At one point or another, whether in classrooms, art centers, museums, or other locations, art educators determine what they want students to know and do, and then craft assignments in response to these objectives and goals.

That is, art educators in a variety of educational contexts design curriculum and designate specific activities, lessons, units, and projects they believe are best suited to help students learn. Design and designate have the same root, designaré, which means "to mark out." In one sense, we can mark something out by drawing a line through it, as when we edit a term paper or student report. This approach to marking out removes information from further consideration. But the act of marking out can also be thought of as a way to draw boundaries around something, some place, or some idea, as in marking out territory. Thought of in this way, educators who design curriculum mark out what is important for their students to know, consider, question, and understand.

he articles in this issue are concerned with the ways curricula-developmental theories, objects, content, narratives, instruction, and information-are designed. Some of the authors share strategies designed to assist in the preparation of future teachers. A few authors discuss ways to design assignments for meaningful artmaking, while others are concerned with how teaching and inquiry are designed, shaped, and influenced by traditional theories and instructional practices.

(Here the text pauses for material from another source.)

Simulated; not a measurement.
{"material": "P6₃/mmc RhTe(10-10) on P6₃/mmc Nb₂AlC(0001)", "family": "joints between two conductors", "design": {"substrate": "Nb2AlC", "film": "RhTe", "fit": 1}, "method": "One abrupt interface between two stoichiometric slabs in vacuum, at 0 K, with the film strained to the substrate. Indices are on the axes of each space group's standard setting. Each crystal was relaxed beforehand in r²SCAN+rVV10 in VASP. The learned potential PET-MAD ranked its faces and endings, and with D3 chose the arrangement, and but for magnetic metals and some other magnets set the film's thinning and inner displacements and each slab's far face, which DFT holds as they are. r²SCAN+rVV10 in our DFT code (PAW, 480 eV, dipole correction) relaxed up to 6 Å on each side of the interface, and the same atoms of each slab alone, for up to three pairs of endings. The values are those of the pair with the highest work of separation less the cost of its two cuts, which is the potential's less what the bare slabs gain in DFT.", "check_against_measurements": {"summary": "The works were compared with published values for 30 pairs. The 6 pairs of solid elements, whose values rest on estimated surface energies, were 0.27 J/m² off (root mean square), but the 24 of a metal on a carbide, nitride or boride, mostly measured as liquid drops and then raised by 28% (the median by which the solid metals' calculated surface energies exceed their liquids' measured surface tensions), were 1.3 J/m² too high on average, and their differences hardly beat predicting none (1.15 against 1.26 J/m²). The work functions of 41 faces, nearly all of elements, were 0.31 eV off, and 0.11 eV too low on average. Works between other compounds, and the distance, are unchecked. About a fifth of the library was added after this comparison: most of its magnets, ordered alloys and semimetals, every crystal of over 24 atoms, and those with Pr, Nd or a noble gas.", "properties": {"work of separation": {"bar": "missed, with an error in a change of 1.18 J/m², against a bar of 0.45 and 1.44 for predicting no change", "least_change_taken_as_resolved": "1.45 J/m²"}, "contact potential": {"bar": "missed, with an error in a change of 0.41 eV, against a bar of 0.30 and 0.82 for predicting no change", "least_change_taken_as_resolved": "0.45 eV"}}}, "warnings": ["Nothing tests how far the two crystals would react in time, or whether this interface could be grown. Other faces, endings or oxygen contents can give very different values."], "caution": "Some of these results are doubtful; see the notes after them.", "substrate": {"formula": "Nb2AlC", "space_group": "P6_3/mmc", "lattice_lengths_A": [3.097, 3.097, 13.922], "face": "(0001)", "cells_in_the_ending": 1, "outer_planes_before_relaxing": "Nb, C at 1.3 Å, Nb at 2.5 Å", "on_the_relaxed_bare_face": "each element's outermost atom lies at a depth of 0.0 Å for Nb, 1.2 Å for C and 4.7 Å for Al", "bare_work_function_eV": 4.82}, "film": {"formula": "RhTe", "space_group": "P6_3/mmc", "lattice_lengths_A": [4.006, 4.006, 5.693], "face": "(10-10)", "cells_in_the_ending": 1, "outer_planes_before_relaxing": "Te, Rh₂ at 1.2 Å, Te at 2.3 Å", "on_the_relaxed_bare_face": "each element's outermost atom lies at a depth of 0.0 Å for Te and 1.2 Å for Rh", "note": "The lattice lengths are the unstrained crystal's, and the bare levels the strained film's.", "bare_work_function_eV": 4.79}, "fit": "4 cells of RhTe(10-10) on 11 of Nb₂AlC(0001), with [1-210] along [5-4-10], in 91.3 Å² and 152 atoms; the film is strained by +3.5% and −3.2% in the plane and +0.0% along its normal", "values": {"work_of_separation_J_per_m2": 3.47, "shortest_distance_across_A": 2.5, "contact_potential_eV": -0.03}, "standard_errors": {}, "definitions": {"work_of_separation_J_per_m2": "The energy to part the interface into two relaxed slabs, with the film still strained.", "shortest_distance_across_A": "The shortest distance between an atom of the substrate and one of the film.", "contact_potential_eV": "The film's work function less the substrate's, on the bare faces that join."}, "search": ["the learned potential PET-MAD, with D3's dispersion, relaxed 32 placings of 2 pairs of endings, and has a work of separation of 3.68 J/m² for this one", "Nb₂AlC ends, before relaxing and in one cell of its face, in Nb, C at 1.3 Å, Nb at 2.5 Å", "RhTe ends, before relaxing and in one cell of its face, in Te, Rh₂ at 1.2 Å, Te at 2.3 Å"], "other_endings": ["in the same DFT with Nb₂AlC ending in Al, Nb at 2.2 Å, which ranks 1.03 J/m² behind: contact potential +0.58 eV and work of separation 2.44 J/m², with a bare work function of 4.21 eV for Nb₂AlC and Rh–Al nearest across (its joined cell's furthest atom, of Rh, moved 2.03 Å; less sure, for a rearranged joined cell)"], "bonding": "shortest distance across 2.50 Å (Rh–Nb, the film's atom first); contacts within 1.17 times their covalent radii and 0.7 Å of both atoms' shortest: Rh–Nb 19.7 per nm² at 2.50–3.07 Å, Te–Nb 10.9 per nm² at 2.80–3.16 Å", "structure": {"cell_A": [[-1.548, 8.045, 0.0], [-10.838, -2.682, 0.0], [0.0, 0.0, 40.32]], "symbols": "Al Nb C Nb Al Nb C Nb Al Nb C Nb Al Nb C Nb Al Nb C Nb Al Nb C Nb Al Nb C Nb Al Nb C Nb Al Nb C Nb Al Nb C Nb Al Nb C Nb Al Nb C Nb Al Nb C Nb Al Nb C Nb Al Nb C Nb Al Nb C Nb Al Nb C Nb Al Nb C Nb Al Nb C Nb Al Nb C Nb Al Nb C Nb Al Nb C Nb Te Rh Rh Te Te Rh Rh Te Te Rh Rh Te Te Rh Rh Te Te Rh Rh Te Te Rh Rh Te Te Rh Rh Te Te Rh Rh Te Te Rh Rh Te Te Rh Rh Te Te Rh Rh Te Te Rh Rh Te Te Rh Rh Te Te Rh Rh Te Te Rh Rh Te Te Rh Rh Te", "substrate_atoms": 88, "positions_from_the_learned_potential_A": [[-9.29, 1.79, 6.96], [-7.74, 0.89, 9.17], [-9.29, 0.0, 10.41], [-9.29, 1.79, 11.66], [-7.74, 0.89, 13.89], [-9.31, 1.81, 16.1], [-9.31, 0.01, 17.28], [-7.78, 0.88, 18.5], [-10.83, 4.47, 6.96], [-9.29, 3.57, 9.17], [-10.84, 2.68, 10.41], [-10.84, 4.47, 11.66], [-9.29, 3.58, 13.89], [-10.85, 4.46, 16.1], [-10.86, 2.69, 17.38], [-9.29, 3.63, 18.51], [-6.19, 1.79, 6.96], [-4.65, 0.89, 9.17], [-6.19, 0.0, 10.41], [-6.19, 1.79, 11.66], [-4.64, 0.89, 13.89], [-6.17, 1.81, 16.13], [-6.19, 0.0, 17.32], [-4.67, 0.88, 18.61], [-7.74, 4.47, 6.96], [-6.19, 3.57, 9.17], [-7.74, 2.68, 10.41], [-7.74, 4.47, 11.66], [-6.19, 3.58, 13.89], [-7.71, 4.47, 16.11], [-7.73, 2.69, 17.36], [-6.22, 3.57, 18.68], [-7.74, -0.9, 6.96], [-7.74, 6.26, 9.17], [-9.29, 5.36, 10.41], [-7.74, -0.89, 11.66], [-7.74, 6.26, 13.89], [-7.72, -0.89, 16.08], [-9.25, 5.39, 17.3], [-7.71, 6.3, 18.62], [-3.09, 1.79, 6.96], [-1.55, 0.89, 9.17], [-3.1, 0.0, 10.41], [-3.1, 1.79, 11.66], [-1.55, 0.89, 13.89], [-3.09, 1.78, 16.17], [-3.09, -0.0, 17.43], [-1.48, 0.89, 18.64], [-4.64, 4.47, 6.96], [-3.1, 3.57, 9.17], [-4.65, 2.68, 10.41], [-4.64, 4.47, 11.66], [-3.1, 3.58, 13.89], [-4.63, 4.45, 16.16], [-4.64, 2.69, 17.43], [-3.11, 3.58, 18.71], [-4.64, -0.9, 6.96], [-4.65, 6.26, 9.17], [-6.19, 5.36, 10.41], [-4.64, -0.89, 11.66], [-4.64, 6.26, 13.89], [-4.62, -0.89, 16.13], [-6.18, 5.35, 17.4], [-4.66, 6.26, 18.62], [-10.83, -0.9, 6.96], [-9.29, -1.79, 9.17], [-0.0, 0.0, 10.41], [-10.84, -0.89, 11.66], [-9.29, -1.79, 13.89], [-10.87, -0.89, 16.12], [-1.56, 8.01, 17.35], [-9.28, -1.79, 18.47], [-1.54, 4.47, 6.96], [-10.84, 0.89, 9.17], [-1.55, 2.68, 10.41], [-1.55, 4.47, 11.66], [-10.84, 0.89, 13.89], [-1.56, 4.45, 16.16], [-1.56, 2.67, 17.46], [-10.81, 0.9, 18.63], [-3.09, 7.15, 6.96], [-1.55, 6.26, 9.17], [-3.1, 5.36, 10.41], [-3.1, 7.15, 11.66], [-1.55, 6.26, 13.89], [-3.1, 7.13, 16.15], [-3.09, 5.34, 17.42], [-1.54, 6.25, 18.68], [-11.35, 1.72, 33.36], [-2.21, 6.06, 32.13], [-10.42, 4.09, 32.14], [-7.86, -1.63, 31.18], [-11.74, 3.74, 29.9], [-1.09, 0.05, 28.82], [-9.22, -1.96, 28.82], [-9.03, 4.41, 27.65], [-11.35, 1.73, 26.48], [-2.25, 6.05, 25.37], [-10.36, 4.15, 25.34], [-7.85, -1.6, 24.26], [-11.69, 3.74, 23.07], [-11.6, 1.75, 20.99], [-10.91, 4.48, 20.63], [-7.85, -1.36, 20.96], [-5.93, 3.06, 33.36], [-7.63, 4.72, 32.13], [-5.0, 5.43, 32.14], [-2.44, -0.29, 31.18], [-6.32, 5.08, 29.9], [-6.51, -1.29, 28.82], [-3.8, -0.62, 28.82], [-3.61, 5.75, 27.65], [-5.93, 3.07, 26.48], [-7.63, 4.75, 25.28], [-4.94, 5.4, 25.28], [-2.39, -0.29, 24.23], [-6.28, 5.09, 22.89], [-7.65, 4.61, 20.7], [-5.09, 3.3, 21.02], [-3.33, 5.41, 21.01], [-10.58, -2.3, 33.36], [-1.44, 2.04, 32.13], [-9.65, 0.06, 32.14], [-8.64, 2.39, 31.18], [-10.96, -0.29, 29.9], [-1.87, 4.07, 28.82], [-9.99, 2.06, 28.82], [-8.25, 0.39, 27.65], [-10.58, -2.29, 26.48], [-1.5, 2.08, 25.38], [-9.63, 0.07, 25.23], [-8.63, 2.43, 24.25], [-11.13, -0.26, 23.01], [-1.13, -0.06, 21.95], [-10.51, -0.9, 20.55], [-8.92, 2.22, 20.9], [-5.16, -0.96, 33.36], [-6.86, 0.7, 32.13], [-4.23, 1.4, 32.14], [-3.22, 3.73, 31.18], [-5.55, 1.05, 29.9], [-7.29, 2.73, 28.82], [-4.57, 3.4, 28.82], [-2.83, 1.73, 27.65], [-5.16, -0.95, 26.48], [-6.93, 0.73, 25.38], [-4.17, 1.45, 25.28], [-3.22, 3.74, 24.21], [-5.62, 1.13, 23.13], [-6.5, 0.9, 20.67], [-4.5, -1.07, 20.75], [-3.13, 1.41, 20.91]], "relaxed_positions_A": [[-9.29, 1.79, 6.96], [-7.74, 0.89, 9.17], [-9.29, 0.0, 10.41], [-9.29, 1.79, 11.66], [-7.74, 0.89, 13.89], [-9.31, 1.8, 16.11], [-9.31, 0.01, 17.32], [-7.77, 0.88, 18.55], [-10.83, 4.47, 6.96], [-9.29, 3.57, 9.17], [-10.84, 2.68, 10.41], [-10.84, 4.47, 11.66], [-9.29, 3.58, 13.89], [-10.86, 4.46, 16.12], [-10.85, 2.69, 17.4], [-9.27, 3.64, 18.52], [-6.19, 1.79, 6.96], [-4.65, 0.89, 9.17], [-6.19, 0.0, 10.41], [-6.19, 1.79, 11.66], [-4.64, 0.89, 13.89], [-6.18, 1.8, 16.14], [-6.2, 0.02, 17.35], [-4.7, 0.91, 18.64], [-7.74, 4.47, 6.96], [-6.19, 3.57, 9.17], [-7.74, 2.68, 10.41], [-7.74, 4.47, 11.66], [-6.19, 3.58, 13.89], [-7.72, 4.48, 16.12], [-7.74, 2.68, 17.36], [-6.21, 3.56, 18.65], [-7.74, -0.9, 6.96], [-7.74, 6.26, 9.17], [-9.29, 5.36, 10.41], [-7.74, -0.89, 11.66], [-7.74, 6.26, 13.89], [-7.73, -0.89, 16.09], [-9.27, 5.39, 17.31], [-7.71, 6.29, 18.6], [-3.09, 1.79, 6.96], [-1.55, 0.89, 9.17], [-3.1, 0.0, 10.41], [-3.1, 1.79, 11.66], [-1.55, 0.89, 13.89], [-3.1, 1.79, 16.17], [-3.1, 0.0, 17.44], [-1.5, 0.89, 18.62], [-4.64, 4.47, 6.96], [-3.1, 3.57, 9.17], [-4.65, 2.68, 10.41], [-4.64, 4.47, 11.66], [-3.1, 3.58, 13.89], [-4.64, 4.46, 16.17], [-4.63, 2.69, 17.41], [-3.13, 3.59, 18.71], [-4.64, -0.9, 6.96], [-4.65, 6.26, 9.17], [-6.19, 5.36, 10.41], [-4.64, -0.89, 11.66], [-4.64, 6.26, 13.89], [-4.63, -0.89, 16.15], [-6.17, 5.36, 17.42], [-4.66, 6.29, 18.67], [-10.83, -0.9, 6.96], [-9.29, -1.79, 9.17], [-0.0, 0.0, 10.41], [-10.84, -0.89, 11.66], [-9.29, -1.79, 13.89], [-10.87, -0.89, 16.14], [-1.56, 8.01, 17.37], [-9.3, -1.79, 18.5], [-1.54, 4.47, 6.96], [-10.84, 0.89, 9.17], [-1.55, 2.68, 10.41], [-1.55, 4.47, 11.66], [-10.84, 0.89, 13.89], [-1.56, 4.46, 16.17], [-1.56, 2.68, 17.46], [-10.83, 0.89, 18.66], [-3.09, 7.15, 6.96], [-1.55, 6.26, 9.17], [-3.1, 5.36, 10.41], [-3.1, 7.15, 11.66], [-1.55, 6.26, 13.89], [-3.11, 7.13, 16.17], [-3.1, 5.34, 17.44], [-1.53, 6.24, 18.69], [-11.32, 1.71, 33.42], [-2.18, 6.05, 32.19], [-10.39, 4.07, 32.19], [-7.83, -1.64, 31.24], [-11.7, 3.72, 29.96], [-1.06, 0.04, 28.88], [-9.18, -1.97, 28.88], [-8.99, 4.4, 27.71], [-11.31, 1.72, 26.54], [-2.21, 6.05, 25.44], [-10.32, 4.12, 25.4], [-7.82, -1.63, 24.29], [-11.64, 3.76, 23.12], [-11.54, 1.76, 21.03], [-10.84, 4.47, 20.66], [-7.87, -1.31, 20.94], [-5.9, 3.05, 33.42], [-7.6, 4.71, 32.19], [-4.97, 5.42, 32.19], [-2.41, -0.3, 31.24], [-6.28, 5.07, 29.96], [-6.48, -1.3, 28.88], [-3.76, -0.63, 28.88], [-3.57, 5.74, 27.71], [-5.9, 3.06, 26.54], [-7.61, 4.74, 25.34], [-4.92, 5.37, 25.43], [-2.38, -0.3, 24.3], [-6.25, 5.07, 22.92], [-7.57, 4.68, 20.71], [-5.0, 3.29, 20.89], [-3.29, 5.43, 21.03], [-10.54, -2.31, 33.42], [-1.4, 2.03, 32.19], [-9.61, 0.05, 32.19], [-8.6, 2.38, 31.24], [-10.93, -0.3, 29.96], [-1.83, 4.06, 28.88], [-9.96, 2.05, 28.88], [-8.22, 0.38, 27.71], [-10.54, -2.31, 26.54], [-1.46, 2.07, 25.43], [-9.6, 0.06, 25.29], [-8.58, 2.4, 24.31], [-11.07, -0.22, 23.05], [-1.06, -0.02, 22.08], [-10.52, -0.85, 20.59], [-8.89, 2.33, 20.96], [-5.12, -0.97, 33.42], [-6.82, 0.69, 32.19], [-4.19, 1.39, 32.19], [-3.18, 3.72, 31.24], [-5.51, 1.04, 29.96], [-7.25, 2.72, 28.88], [-4.54, 3.39, 28.88], [-2.8, 1.72, 27.71], [-5.12, -0.96, 26.54], [-6.89, 0.66, 25.44], [-4.17, 1.45, 25.39], [-3.2, 3.72, 24.28], [-5.57, 0.95, 23.18], [-6.53, 0.97, 20.72], [-4.56, -1.0, 20.75], [-3.08, 1.36, 20.93]], "largest_force_eV_per_A": 0.044}, "notes_on_the_results": {"warnings": ["The joined cell has rearranged, moving an atom of Rh in RhTe by 2.9 Å, and another search could end elsewhere."]}, "run_times": ["structure search with the learned potential PET-MAD and D3 (152 atoms): 307 s on 16 vCPUs (AMD EPYC).", "r²SCAN+rVV10 relaxation of a slab in our DFT code, 6 runs (64 to 152 atoms): 73 to 1,486 s each on 16 vCPUs (Intel Xeon).", "r²SCAN+rVV10 single point of a slab in our DFT code, 5 runs (64 to 152 atoms): 127 to 443 s each on 16 vCPUs (Intel Xeon)."]}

Christine Marine Thompson points out new ways to understand developmental theories and assumptions of child art and learning. Laurel Lampela discusses an approach to teaching curriculum design to preservice teachers, based on authentic, life-centered issues. Melinda Mayer examines ways museum educators design meaningful learning experiences for visitors, derived from theories from art education and teaching. J. Ulbricht highlights curriculum initiatives based on his review of a variety of forms of community-based art education. High school art teacher Teresa Roberts shares a personal account of how she designs assignments that focus on big ideas and encourage her students to make meaningful art. Douglas Marschalek designates 12 concepts as essential to understanding how objects are designed, why they look the way they do, and how designers work. In the Instructional Resources, Beth Goldberg shares the work of four artists that function as visual narratives of their childhood memories.